Re: [PATCH] btrfs: workaround the over-confident over-commit available space calculation

Josef Bacik <josef@xxxxxxxxxxxxxx> · Mon, 5 Oct 2020 09:05:57 -0400

On 9/30/20 8:01 AM, Qu Wenruo wrote:
[BUG]
There are quite some bug reports of btrfs falling into a ENOSPC trap,
where btrfs can't even start a transaction to add new devices.

[CAUSE]
Most of the reports are utilize multi-device profiles, like
RAID1/RAID10/RAID5/RAID6, and the involved disks have very unbalanced
sizes.

It turns out that, the overcommit calculation in btrfs_can_overcommit()
is just a factor based calculation, which can't check if devices can
really fulfill the requirement for the desired profile.

This makes btrfs_can_overcommit() to be always over-confident about
usable space, and when we can't allocate any new metadata chunk but
still allow new metadata operations, we fall into the ENOSPC trap and
have no way to exit it.

[WORKAROUND]
The root fix needs a device layout aware, chunk allocator like available
space calculation.

There used to be such patchset submitted to the mail list, but the extra
failure mode is tricky to handle for chunk allocation, thus that
patchset needs more time to mature.

Meanwhile to prevent such problems reaching more users, workaround the
problem by:
- Half the over-commit available space reported
   So that we won't always be that over-confident.
   But this won't really help if we have extremely unbalanced disk size.

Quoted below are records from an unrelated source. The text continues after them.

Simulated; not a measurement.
{"formula": "C26H22N6", "space_group": "P-1", "property": "refractive index and optical absorption", "method": {"name": "r²SCAN+rVV10 by independent particles, moved to HSE06's gap, without excitons, local fields, phonons or spin–orbit coupling", "program": "dft", "known_error": "In our tests on three crystals of molecules or rare-gas atoms the refractive index was 6 to 9% too high, partly because their relaxed cells are denser than the measured ones."}, "notes": ["Local fields, which are strong in a molecule or a molecular ion, would lower the index most along its bonds, and can halve the birefringence.", "The onsets rest on HSE06's gap, which is too narrow in such crystals, and leave out excitons, which lower a real edge and so take back much of that error, or reverse it. In our two tests, that gap lay 0.3 and 0.4 eV above the measured edge of absorption.", "The remaining notes are on the crystal's structure and ground state.", "In a crystal of molecules, the gap in r²SCAN+rVV10 was typically 35 to 45% narrower than by G₀W₀ in our tests."], "structure": {"cell": {"a": 5.501, "b": 7.764, "c": 11.705, "alpha": 97.44, "beta": 103.01, "gamma": 91.71}, "sites": [["C", "2i", 0.0212, 0.3976, 0.1832], ["C", "2i", 0.0239, 0.3078, 0.2789], ["C", "2i", 0.018, 0.0865, 0.8629], ["C", "2i", 0.0164, 0.9837, 0.5602], ["C", "2i", 0.1324, 0.9223, 0.3708], ["C", "2i", 0.1501, 0.8829, 0.2505], ["C", "2i", 0.1939, 0.8614, 0.6039], ["C", "2i", 0.1922, 0.7842, 0.7129], ["C", "2i", 0.195, 0.6077, 0.9061], ["C", "2i", 0.3223, 0.8285, 0.4329], ["C", "2i", 0.3637, 0.3722, 0.6264], ["C", "2i", 0.4092, 0.7872, 0.802], ["C", "2i", 0.4093, 0.7018, 0.8991], ["H", "2i", 0.0006, 0.046, 0.1174], ["H", "2i", 0.0264, 0.8247, 0.0656], ["H", "2i", 0.1877, 0.4722, 0.1789], ["H", "2i", 0.1943, 0.3087, 0.3472], ["H", "2i", 0.2131, 0.1116, 0.8606], ["H", "2i", 0.1973, 0.5405, 0.9819], ["H", "2i", 0.2129, 0.3233, 0.5503], ["H", "2i", 0.2902, 0.3938, 0.7055], ["H", "2i", 0.4446, 0.4947, 0.6108], ["H", "2i", 0.4237, 0.2915, 0.0304], ["H", "2i", 0.4244, 0.1406, 0.2047], ["N", "2i", 0.3425, 0.7843, 0.244], ["N", "2i", 0.3545, 0.7945, 0.5441], ["N", "2i", 0.45, 0.755, 0.3547]], "relaxed_in": "r²SCAN+rVV10", "starting_structure": "a measured one from the Crystallography Open Database"}, "values": {"refractive_index_at_long_wavelengths": 1.91, "electronic_permittivity": 3.66, "refractive_index_at_589_nm": 2.03, "refractive_index_at_589_nm_by_polarisation": {"at 34° from b": 1.71, "at 40° from a": 2.08, "at 15° from c": 2.26}, "birefringence_at_long_wavelengths": 0.41, "birefringence_at_589_nm": 0.549, "abbe_number": 7.6, "onset_of_direct_absorption_at_1_per_μm_eV": 3.05, "onset_above_band_gap_eV": 0.11, "onset_of_direct_absorption_at_10_per_μm_eV": 3.09, "direct_absorption_at_589_nm_per_μm": 0, "efficiency_of_an_ideal_solar_cell_0.5_μm_thick_by_direct_absorption_percent": 3.3}, "ground_state": {"method": "r²SCAN+rVV10", "program": "dft", "energy_above_hull_meV_per_atom": 201, "magnetic_order": "none"}, "notes_on_the_results": {"notes": ["Every transition is moved up by 0.66 eV, which makes the least direct gap 3.05 eV, as in HSE06. The band gap in HSE06 is 2.94 eV, and without phonons nothing is absorbed between the two.", "The transition across r²SCAN+rVV10's least direct gap, at Γ, is weak: its Kane energy 2|p|²/m is 0.65 eV, as a mean over polarisations. The first transition at that point whose mean Kane energy is 1 eV or more lies 0.36 eV higher. But absorption is strong just above that gap, so the transition across the least direct gap doesn't describe the edge.", "Some polarisation reaches 1 per μm at 3.05 eV, and at 3.18 eV all of them do, a spread of 0.13 eV. The first polarisation lies at 52° from a and the last at 32° from a, 82° apart.", "Up to 10 eV, the mean ε₂, smoothed by 0.1 eV, has 6 peaks, of which the lowest in energy and the most prominent are 5.4 at 3.3 eV, 4.3 at 4.7 eV, 4.2 at 5.5 eV and 6.0 at 6.0 eV.", "Sunlight (AM1.5G) offers 2.2 mA/cm² above the band gap of 2.94 eV, of which a film 500 nm thick on a mirror, with no reflection at its front, absorbs 1.4 by direct transitions. With only the radiative loss of a perfect absorber with that gap, a film's efficiency would be 3.3%.", "The remaining notes are on the crystal's structure and ground state.", "Its volume ends 10% smaller than in the measured structure from which it began. The calculation leaves out thermal and zero-point expansion."]}, "run_times": {"this_property": ["HSE06 single point with band energies (54 atoms, 20 k-points, bands at 6 k-points): 23 s on 32 vCPUs (AMD EPYC).", "r²SCAN+rVV10 single point with independent-particle optics (54 atoms, 36 k-points, 201 bands, k·p interpolation between the k-points): 30 s on 16 vCPUs (AMD EPYC).", "r²SCAN+rVV10 single point with independent-particle optics (54 atoms, 36 k-points, 1 k-point for the optics, 69 empty bands): 23 s on 16 vCPUs (AMD EPYC).", "Together these used 26 vCPU-minutes."]}}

The path's own is +0.56 eV in r²SCAN+rVV10.", "r²SCAN+rVV10": -0.33, "HSE06-D3(BJ)": -0.24, "rev-vdW-DF2": -0.32, "RPBE": -0.49, "ωB97M-V": -0.29}, {"member": "bare tetragonal SrTiO₃(001), SrO-ended; Sr and OH", "note": "Its own record lists a doubt.", "r²SCAN+rVV10": -0.42, "HSE06-D3(BJ)": -0.33, "rev-vdW-DF2": -0.42, "RPBE": -0.64, "ωB97M-V": -0.4}, {"member": "bare tetragonal SrTiO₃(001), TiO₂-ended; Ti and OH", "note": "Its own record lists a doubt.", "r²SCAN+rVV10": -0.57, "HSE06-D3(BJ)": -0.47, "rev-vdW-DF2": -0.54, "RPBE": -0.66, "ωB97M-V": -0.51}, {"member": "bare α-Al₂O₃(0001); Al and OH", "note": "Its own record lists a doubt. Its path also pulls a cation from its site. Its path starts after some of the surface's atoms have changed their bonds, whose barrier wasn't calculated. It's to the lowest product found. The path's own is +1.76 eV in r²SCAN+rVV10.", "r²SCAN+rVV10": -0.18, "HSE06-D3(BJ)": -0.04, "rev-vdW-DF2": -0.19, "RPBE": -0.34, "ωB97M-V": -0.15}], "agreement": {"margin": 0.03, "all methods but RPBE": {"on_each_member's_sign": {"agree": 18, "disagree": 0, "too_close_to_tell": 2}, "on_each_pair's_order": {"agree": 166, "disagree": 4, "too_close_to_tell": 20}}, "all methods": {"on_each_member's_sign": {"agree": 15, "disagree": 1, "too_close_to_tell": 4}, "on_each_pair's_order": {"agree": 157, "disagree": 10, "too_close_to_tell": 23}}, "rev-vdW-DF2 against r²SCAN+rVV10": {"on_each_member's_sign": {"agree": 19, "disagree": 0, "too_close_to_tell": 1}, "on_each_pair's_order": {"agree": 172, "disagree": 1, "too_close_to_tell": 17}, "mean_difference": 0.0245, "mean_absolute_difference_as_percent_of_the_mean_size": 10.4, "mean_absolute_difference_in_changes_between_members_as_percent_of_their_mean_size": 8.7}, "HSE06-D3(BJ) against r²SCAN+rVV10": {"on_each_member's_sign": {"agree": 13, "disagree": 0, "too_close_to_tell": 2}, "on_each_pair's_order": {"agree": 91, "disagree": 2, "too_close_to_tell": 12}, "mean_difference": 0.086, "mean_absolute_difference_as_percent_of_the_mean_size": 32.3, "mean_absolute_difference_in_changes_between_members_as_percent_of_their_mean_size": 16.9}, "ωB97M-V against r²SCAN+rVV10": {"on_each_member's_sign": {"agree": 14, "disagree": 0, "too_close_to_tell": 1}, "on_each_pair's_order": {"agree": 96, "disagree": 0, "too_close_to_tell": 9}, "mean_difference": 0.0307, "mean_absolute_difference_as_percent_of_the_mean_size": 11.5, "mean_absolute_difference_in_changes_between_members_as_percent_of_their_mean_size": 6.3}, "RPBE against r²SCAN+rVV10": {"on_each_member's_sign": {"agree": 17, "disagree": 1, "too_close_to_tell": 2}, "on_each_pair's_order": {"agree": 160, "disagree": 5, "too_close_to_tell": 25}, "mean_difference": -0.124, "mean_absolute_difference_as_percent_of_the_mean_size": 50.8, "mean_absolute_difference_in_changes_between_members_as_percent_of_their_mean_size": 29.8}}}]}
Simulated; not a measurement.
{"material": "amorphous Sr₀.₆Hf₀.₄O₁.₄ on Si", "family": "amorphous insulators on silicon, germanium and other cubic channels", "design": {"channel": "Si", "host": "Sr", "guest": "Hf", "share": 0.4, "nitrogen": 0}, "what": "one periodic stack of amorphous Sr₀.₆Hf₀.₄O₁.₄ and Si(001), with two interfaces", "formula": "Hf18Sr27O79Si88", "method": "A stack is periodic, with two abrupt interfaces on Si(001), and has no native oxide, interlayer, hydrogen or fixed charge. The insulator has just enough extra anions to take the electrons of the faces' cut bonds. The insulator was melted and quenched between the faces by the learned potential PET-MAD, with every mass set to 25 u, under restraints that keep the channel whole, its back bonds free of anions, the anions apart and the film unpolarised. Then r²SCAN relaxed it for up to about eight steps at one k-point, with the channel's inner planes held, and lined up the two sides by the potentials at their atoms. The insulator's edges are medians over 6 cells of the glass alone, which PET-MAD quenched and r²SCAN relaxed. They are from PBE0 with 1/ε∞ of exact exchange, in one snapshot of PET-MAD's zero-point and 300 K vibrations. The channel's edges are HSE06's at r²SCAN's lattice, with the valence edge raised as spin–orbit coupling raises r²SCAN's. The code is our DFT code, but for the channel's lattice and spin–orbit shift and the glass's ε∞, which are VASP's.", "check_against_measurements": {"summary": "This method failed its check, against internal photoemission from one group on 12 channels and photoemission from seven groups on silicon. Between channels, a change in the insulator's conduction edge over the channel's valence edge was 0.68 eV off (root mean square), where 0.5 was allowed and predicting no change gives 0.70. A change of insulator was 0.69 eV off for electrons, against 0.64, and 0.87 for holes, against 0.92. Without 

["Zr", 0.9822, 0.5296, 0.8819], ["O", 0.5051, 0.1278, 0.852], ["O", 0.144, 0.9747, 0.81], ["O", 0.403, 0.0083, 0.7962], ["O", 0.6683, 0.3166, 0.6312], ["O", 0.5466, 0.2013, 0.6848], ["O", 0.3088, 0.6396, 0.9628], ["Ta", 0.5029, 0.962, 0.8257], ["O", 0.0372, 0.3299, 0.6845], ["O", 0.0052, 0.4944, 0.6295], ["O", 0.7297, 0.047, 0.9125], ["O", 0.833, 0.1545, 0.964], ["Ta", 0.6421, 0.1579, 0.6546], ["O", 0.2904, 0.2385, 0.6985], ["O", 0.7546, 0.3568, 0.8843], ["Zr", 0.1419, 0.5003, 0.6584], ["O", 0.1795, 0.3435, 0.6319], ["O", 0.8976, 0.1429, 0.8466], ["O", 0.6738, 0.8481, 0.9652]]}, "definitions": "The barrier for holes is the channel's valence edge less the insulator's, and that for electrons is the insulator's conduction edge less the channel's. By our own rule, the glass's valence edge passes over one filled level for every 20 anions, which in oxides usually puts it 0.2 to 0.7 eV under the highest, and with nitrogen can put it further. Its conduction edge passes over up to as many empty levels that are spread over fewer than ten atoms.", "run_times": ["r²SCAN and HSE06 on the channel's crystal (8 atoms): 8 s on 16 vCPUs (Intel Xeon).", "melt, quench and vibrations of the glass with PET-MAD, 6 runs (96 atoms): 2,016 to 2,925 s each on 4 vCPUs (AMD EPYC).", "r²SCAN relaxation of the glass in the DFT code, 6 runs (96 atoms): 234 to 653 s each on 16 vCPUs (AMD EPYC, Intel Xeon).", "levels of the glass in the DFT code, once with HSE06 and twice with dielectric-dependent PBE0, 6 runs (96 atoms): 194 to 673 s each on 16 vCPUs (AMD EPYC, Intel Xeon).", "melt and quench of the insulator on the channel with PET-MAD, 10 runs (276 atoms): 805 to 3,908 s each on 16 vCPUs (AMD EPYC, Intel Xeon).", "r²SCAN relaxation of the stack in the DFT code, 10 runs (372 atoms): 192 to 626 s each on 16 vCPUs (AMD EPYC, Intel Xeon)."]}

- Don't over-commit if the space info is already full
   This may already be too late, but still better than doing nothing and
   believe the over-commit values.

I just had a thought, what if we simply cap the free_chunk_space to the min of 
the free space of all the devices.  Simply walk through all the devices on 
mount, and we do the initial set of whatever the smallest one is.  The rest of 
the math would work out fine, and the rest of the modifications would work fine. 
 The only "tricky" part would be when we do a shrink or grow, we'd have to 
re-calculate the sizes for everybody, but that's not a big deal.  Thanks,

Josef